A popular meme right now is "automated thresholding", that's when your system figures out what "normal" is, and alerts when a value is some statistically significant distance outside that "normal". This is an attempt to solve the problem of scale independence. But it has 2 problems. The first is that sometimes your "normal" drifts, and that's indicative of e.g. your users slowly outgrowing how far your system can scale. After a year of slow drift "normal" could be 5% of queries being dropped... that's not okay.

Note that I said 5% of queries being dropped. Ratios are a much simpler solution to this problem. In practice this does not entirely solve scale independence. If you don't already know why, Google for the "law of large numbers". That said, while it's not perfect, it gets you 90% of the way there, and I would argue that the fallability and complexity of AI-type approaches are not worth the tiny bit of scale independence it buys you.
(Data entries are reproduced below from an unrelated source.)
Machine-learning estimates for known or invented materials:

ML-r2SCAN meta-GGA run on Zn5V3O12Cl [P63/m] finished: mean electron effective mass = 10.0 m_e
ML-r2SCAN meta-GGA run on Bi (bismuth) [Fd-3m], dilute-limit Mg incorporation finished: heat of solution from its element = 0.10 eV
ML-r2SCAN meta-GGA run on Sc12CaZr10O38(CrO4) [Cm] finished: estimated band gap = 2.17 eV
ML-r2SCAN meta-GGA run on CaFe2O2 [I41/amd] finished: electronic permittivity = 7.39
ML-r²SCAN+rVV10 run on CH6MnN10 [P21/c] finished: shear modulus = 8.3 GPa
ML-DD-RSH-CAM run on LaOF [R-3m], Y on La's site (remark: further charges may be stable) finished: transition level above valence band (0/-1) = 6.61 eV
an ML model of a dielectric-dependent hybrid with spin–orbit coupling run on β-AlxIn1−xGaO3 (x = 0.5)–β-Al0.25In0.5Ga1.25O3 heterointerface, (−201) orientation, at the in-plane lattice constant of β-In0.25Ga1.75O3 (remark: this method failed a lab check) finished: electron barrier from the first layer into the second = -0.13 eV
an ML model of a dielectric-dependent hybrid with spin–orbit coupling run on NaSbO3–BaHfxTi1−xO3 (x = 0.5) heterointerface, (001) orientation, at the in-plane lattice constant of SrTiO3 (remark: this method failed a lab check) finished: electron barrier from the first layer into the second = 1.83 eV
ML-r²SCAN+rVV10 run on Ag6HfF12 [R-3] finished: estimated band gap = 0.00 eV
ML-r2SCAN meta-GGA run on PtPd4Ge [P4/mmm] finished: estimated band gap = 0.00 eV
ML-r2SCAN meta-GGA run on Y3Cu2Ga [P4/mmm] finished: formation energy = -0.37 eV/atom
ML-HSE06 hybrid DFT run on SrCd(O2)2(100) surface [C2], from the bulk band edges finished: ionization energy = 6.20 eV
ML-r2SCAN meta-GGA run on Li4Si3GeB2Ru4 [I4/mmm] finished: plasma frequency = 2.89 eV
ML-HSE06 hybrid DFT run on Fe7CuNi3ICl21 [P312] finished: estimated band gap = 1.85 eV
ML-r²SCAN with HSE06 band edges run on PtIn2 on Ge (111) (remark: this method failed a lab check) finished: electron barrier = 0.71 eV
ML-HSE06 hybrid DFT run on Mg6CoWO10 [C2221] finished: estimated band gap = 3.24 eV
ML-r²SCAN+rVV10 run on Sn4Ga3 [Pnnm], neutral Ga-site vacancy, at the Ga-rich extreme finished: formation energy = 0.72 eV
ML-r²SCAN with HSE06 band edges run on Nb3Te on β-Ga2O3(001) (remark: this method failed a lab check) finished: electron barrier = 0.14 eV
ML-r2SCAN meta-GGA run on La2YGaS3 [P6/mmm] finished: bulk modulus = 76 GPa
ML-r²SCAN+rVV10 run on amorphous Au43Hf43La14 oxide (remark: a learned potential made the glass) finished: density = 9.00 g/cm³
ML-r2SCAN meta-GGA run on Nb3MnN4 [Pmn21] (remark: without LO-TO splitting) finished: highest zone-center phonon frequency = 685 cm-1
ML-HSE06 with spin–orbit coupling run on In0.1875Al0.625Ga0.1875As–CdxMg1−xSe (x = 0.4375) heterointerface, (110) orientation, at the in-plane lattice constant of GaAs (remark: this method failed a lab check) finished: hole barrier from the first layer into the second = 1.00 eV
ML-r2SCAN meta-GGA run on amorphous As30Si2Se68 (remark: a learned potential made the glass) finished: static dielectric constant = 10.1
ML-HSE06 hybrid DFT run on AsTeO4Br [P42/mnm] finished: estimated band gap = 3.38 eV
ML-r2SCAN meta-GGA run on Mg4V3Ga3Ag5Ru4 [P1] finished: formation energy = -0.19 eV/atom
ML-r2SCAN meta-GGA run on Zn3As2 (zinc arsenide) [C2/m] finished: plasma frequency = 1.02 eV
ML-r²SCAN+rVV10 with HSE06 band edges run on Ag2BeSnSe4 [I-4], Sb replacing Sn (remark: further charges may be stable) finished: transition level above valence band (0/-1) = 1.30 eV
ML-r²SCAN+U run on Li4FeSi2O7 [Cc], at 300 K finished: isotopically pure lattice thermal conductivity = 6.3 W/(m K)
ML-r²SCAN+rVV10 with HSE06 band edges run on A15 Nb3Te (110) on top of spinel ZnRh2O4 (111) (remark: this method failed a lab check) finished: electron barrier = 0.84 eV
ML-r²SCAN+rVV10 with HSE06 band edges run on MAX-phase Zr2InN (0001) on top of hexagonal ZnO (10-10) (remark: this method failed a lab check) finished: electron barrier = -0.16 eV
ML-r²SCAN+rVV10 run on K3La3UPtS10 [R-3m], at 300 K finished: isotopically pure lattice thermal conductivity = 1.30 W/(m K)
ML-r2SCAN meta-GGA run on CuAuSi [I4/mmm] finished: formation energy = 0.05 eV/atom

On top of this it's designed to be "easy to use", which means everything is based on clicky-button interfaces, no backup or versioning for your configs, no idempotent setup, etc. It's a nightmare from the perspective of a reliability engineer as soon as you view that system as something you have to manage and not just use, despite that you're paying someone else a ton of money to run it for you.
Basically, don't believe a monitoring tool will ever solve a problem for you, or allow you to think less about your system. I'm just going to leave it there, and let you generalize out to all of the other systems in this same family.

Collection -> DB -> alerting solutions

Okay, so if you get frustrated with the tools in the above model and start poking around what you quickly find is that folks in the know are using systems with 3 seperate components. Data collection, a timeseries database, and an alerting system that queries the DB.
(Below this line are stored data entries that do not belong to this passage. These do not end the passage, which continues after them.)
Learned estimates of DFT results for real and hypothetical materials

CP (C2/m), P vacancy by ML-r2SCAN+rVV10 with HSE06 band edges (remark: further charges may be stable) -> transition level above valence band (0/-1) 1.0 eV
ZnZrNb2O8 (P2), Nb vacancy by ML-DD-RSH-CAM (remark: further charges may be stable) -> transition level above valence band (0/-1) 2.6 eV
monoclinic Y$_{2}$W$_{4}$O$_{15}$ (P2$_{1}$/c), C$_{\mathrm{O}}$ by ML-r2SCAN with HSE06 band edges (remark: further charges may be stable) -> transition level above valence band (0/-1) 3.8 eV
BaSi2O5 (Pnma), N on O's site by ML-r2SCAN with HSE06 band edges (remark: further charges may be stable) -> transition level above valence band (0/-1) 2.6 eV
cubic ordered GaAs$_{0.25}$P$_{0.75}$ (P-43m), C$_{\mathrm{P}}$ by ML-HSE06 (remark: further charges may be stable) -> transition level above valence band (0/-1) 0.0 eV
SrGa2As2 (P2/m), C on As's site by ML-r2SCAN with HSE06 band edges (remark: further charges may be stable) -> transition level above valence band (0/-1) 0.0 eV
BeSnAsP (I212121), Ni on Sn's site by ML-r2SCAN with HSE06 band edges (remark: further charges may be stable) -> transition level above valence band (0/-1) 0.4 eV
triclinic C$_{9}$H$_{12}$Br$_{2}$CuN$_{4}$O$_{3}$ (P-1), V$_{\mathrm{Br}}$ by ML-r2SCAN+rVV10 with HSE06 band edges (remark: further charges may be stable) -> transition level above valence band (0/-1) 2.8 eV
trigonal K$_{2}$OsF$_{6}$ (P-3m1), F$_{\mathrm{i}}$ by ML-r2SCAN with HSE06 band edges (remark: further charges may be stable) -> transition level above valence band (0/-1) 1.4 eV
cubic yttrium sesquioxide (Y$_{2}$O$_{3}$) (Ia-3), Zr$_{\mathrm{Y}}$ by ML-r2SCAN with HSE06 band edges (remark: further charges may be stable) -> transition level above valence band (0/-1) 5.3 eV
tetragonal Ca$_{2}$OSe (I-42d), Si$_{\mathrm{O}}$ by ML-r2SCAN with HSE06 band edges (remark: further charges may be stable) -> transition level above valence band (0/-1) 2.6 eV
Mg2BrCl3 (R-3m), S on Cl's site by ML-HSE06 (remark: further charges may be stable) -> transition level above valence band (0/-1) 2.5 eV
tetragonal thorium nitride iodide (ThNI) (P4/nmm), V$_{\mathrm{I}}$ by ML-r2SCAN+rVV10 with HSE06 band edges (remark: further charges may be stable) -> transition level above valence band (0/-1) 3.6 eV
monoclinic monocalcium silicate (CaSiO$_{3}$) (C2/c), N$_{\mathrm{O}}$ by ML-HSE06 (remark: further charges may be stable) -> transition level above valence band (0/-1) 2.2 eV
GeO2 (Pbcn), N on O's site by ML-r2SCAN with HSE06 band edges (remark: further charges may be stable) -> transition level above valence band (0/-1) 2.9 eV
monoclinic TiSb$_{2}$O$_{7}$ (C2/c), W$_{\mathrm{Ti}}$ by ML-r2SCAN with HSE06 band edges (remark: further charges may be stable) -> transition level above valence band (0/-1) 3.5 eV
trigonal Hf$_{2}$(CN$_{2}$)N$_{2}$ (P-3m1), Al$_{\mathrm{Hf}}$ by ML-DD-RSH-CAM (remark: further charges may be stable) -> transition level above valence band (0/-1) 0.6 eV
monoclinic Sr$_{3}$Al$_{2}$As$_{4}$ (C2/c), Si$_{\mathrm{Al}}$ by ML-HSE06 (remark: further charges may be stable) -> transition level above valence band (0/-1) 1.5 eV
hexagonal Ca$_{3}$(BO$_{3}$)P (P6$_{3}$/mmc), N$_{\mathrm{O}}$ by ML-DD-RSH-CAM (remark: further charges may be stable) -> transition level above valence band (0/-1) 1.1 eV
trigonal ordered Ge$_{0.75}$Si$_{0.25}$O$_{2}$ (P3$_{2}$21), Mn$_{\mathrm{Ge}}$ by ML-r2SCAN with HSE06 band edges (remark: further charges may be stable) -> transition level above valence band (0/-1) 3.8 eV
cubic ordered ZnTe$_{0.125}$S$_{0.875}$ (F-43m), Cr$_{\mathrm{Zn}}$ by ML-r2SCAN with HSE06 band edges (remark: further charges may be stable) -> transition level above valence band (0/-1) 2.2 eV
monoclinic CrAs$_{3}$Se$_{6}$ (P2$_{1}$/m), Sn$_{\mathrm{Cr}}$ by ML-r2SCAN+rVV10 with HSE06 band edges (remark: further charges may be stable) -> transition level above valence band (0/-1) 0.3 eV
OsTe2 (Pnnm), N on Te's site by ML-HSE06 (remark: further charges may be stable) -> transition level above valence band (0/-1) 0.7 eV
orthorhombic CaMgGe (Pnma), H$_{\mathrm{i}}$ by ML-HSE06 (remark: further charges may be stable) -> transition level above valence band (0/-1) 0.0 eV
La2P4O13 (C2221), La on O's site by ML-HSE06 (remark: further charges may be stable) -> transition level above valence band (0/-1) 5.4 eV
triclinic C$_{8}$H$_{21}$NO$_{4}$S (P-1), O$_{\mathrm{i}}$ by ML-HSE06 (remark: further charges may be stable) -> transition level above valence band (0/-1) 4.0 eV
rhombohedral MgZnSeS (R3m), Li$_{\mathrm{Mg}}$ by ML-r2SCAN with HSE06 band edges (remark: further charges may be stable) -> transition level above valence band (0/-1) 0.5 eV
orthorhombic Mg$_{2}$NbN$_{3}$ (Cmc2$_{1}$), V$_{\mathrm{Nb}}$ by ML-r2SCAN with HSE06 band edges (remark: further charges may be stable) -> transition level above valence band (0/-1) 2.8 eV
tetragonal ordered BeTe$_{0.5}$Se$_{0.5}$ (I-42d), N$_{\mathrm{Te}}$ by ML-r2SCAN with HSE06 band edges (remark: further charges may be stable) -> transition level above valence band (0/-1) 0.1 eV
C₁₃H₉CdNO₄ (C2/c, monoclinic), Oᵢ defect by ML-r2SCAN with HSE06 band edges (remark: further charges may be stable) -> transition level above valence band (0/-1) 2.8 eV
HoTaO4 (C2/c), Mo on Ta's site by ML-r2SCAN with HSE06 band edges (remark: further charges may be stable; 4f levels left out) -> transition level above valence band (0/-1) 4.1 eV
monoclinic NaPbB$_{5}$O$_{9}$ (P2$_{1}$/c), P$_{\mathrm{O}}$ by ML-r2SCAN with HSE06 band edges (remark: further charges may be stable) -> transition level above valence band (0/-1) 2.7 eV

This has some nice advantages. You can use lots of different collection engines for collecting different types of data (e.g. statsd for application level, various services for whitebox probing, etc.) Yet all the data ends up in the same DB, making building UIs and integrating data across those collection engines a breeze.

There is one notable downside, which is that your alerting is fundamentally polling based. It has to do expensive queries against the DB every N seconds so it can alert you if something goes bad. If you're doing polling you can usually assume you're doing something wrong. The *right* answer would let alerting trigger at the collection level. BUT we still want to incorporate old data in some cases, so it also needs to go back to the DB to get data, or keep a local store, or something.

There is one system out there that strives to do this a better way called Prometheus. Unfortunately, it's not ready for production yet, but keep an eye on it.

Collection

This part of the equation is boring, honestly. We need something to gather stats from machines and applications and feed those stats in to the database. There are a hundred ways to do this that are fine. As long as it doesn't block the application, we can get application and machine level data, and the data gets to it's destination, it'll work.

DBs

Before we dive too deep we need to pair down the field. So, looking at my earlier requirements list it's pretty clear that we need a rich query interface with some understanding of timeseries. Based on that I'm tossing out options like Postgres, MySQL, etc.

There are also time-series plugins, modes, etc. for some databases, but all of the databases like this that I found store time-series in the wrong way. To do the calculations I've discussed earlier we need to be able to query for a timeseries, and then compute on a subset of that timeseries. The "plugin" approach tends to store a *set* of timeseries as something you can query for, which really doesn't help us much.

Here's a nice list of open source timeseries databases.
https://en.wikipedia.org/wiki/Time_series_database 

Here's the ones I've looked at
Now, I'm certain that I'm going to get something wrong in this post. There's simply too many details. My goal is to let others share some of the realizations and research I've had and save a little time. So, please bear with me, and if you find mistakes drop a comment and I'll try and fix it.

Druid:
Looks like a promising system, but everyone says it's a total bear to actually run. It's based on zookeeper, and it uses a mysql instance for it's metadata. That's already some interesting requirements, but not terrible. Then you start looking at it's pieces, it has a controller node, a broker node, a historical node. A minimal system is just very complex... too much for me.

Graphite:
Seems to be the established "common-sense" answer among the options. It's open source. It has a relatively rich query language. As of version 0.10.0 it has "map" and "reduce" which give a generalized Group By semantic like I talked about in previous posts. It's not terrible to run yourself, though it does have some scaling limitations. There are hosted options where they've already worked out the scaling issues for the most part - sadly hostedgraphite doesn't support 0.10.0 yet, but they are working on it (I've been talking with them :D).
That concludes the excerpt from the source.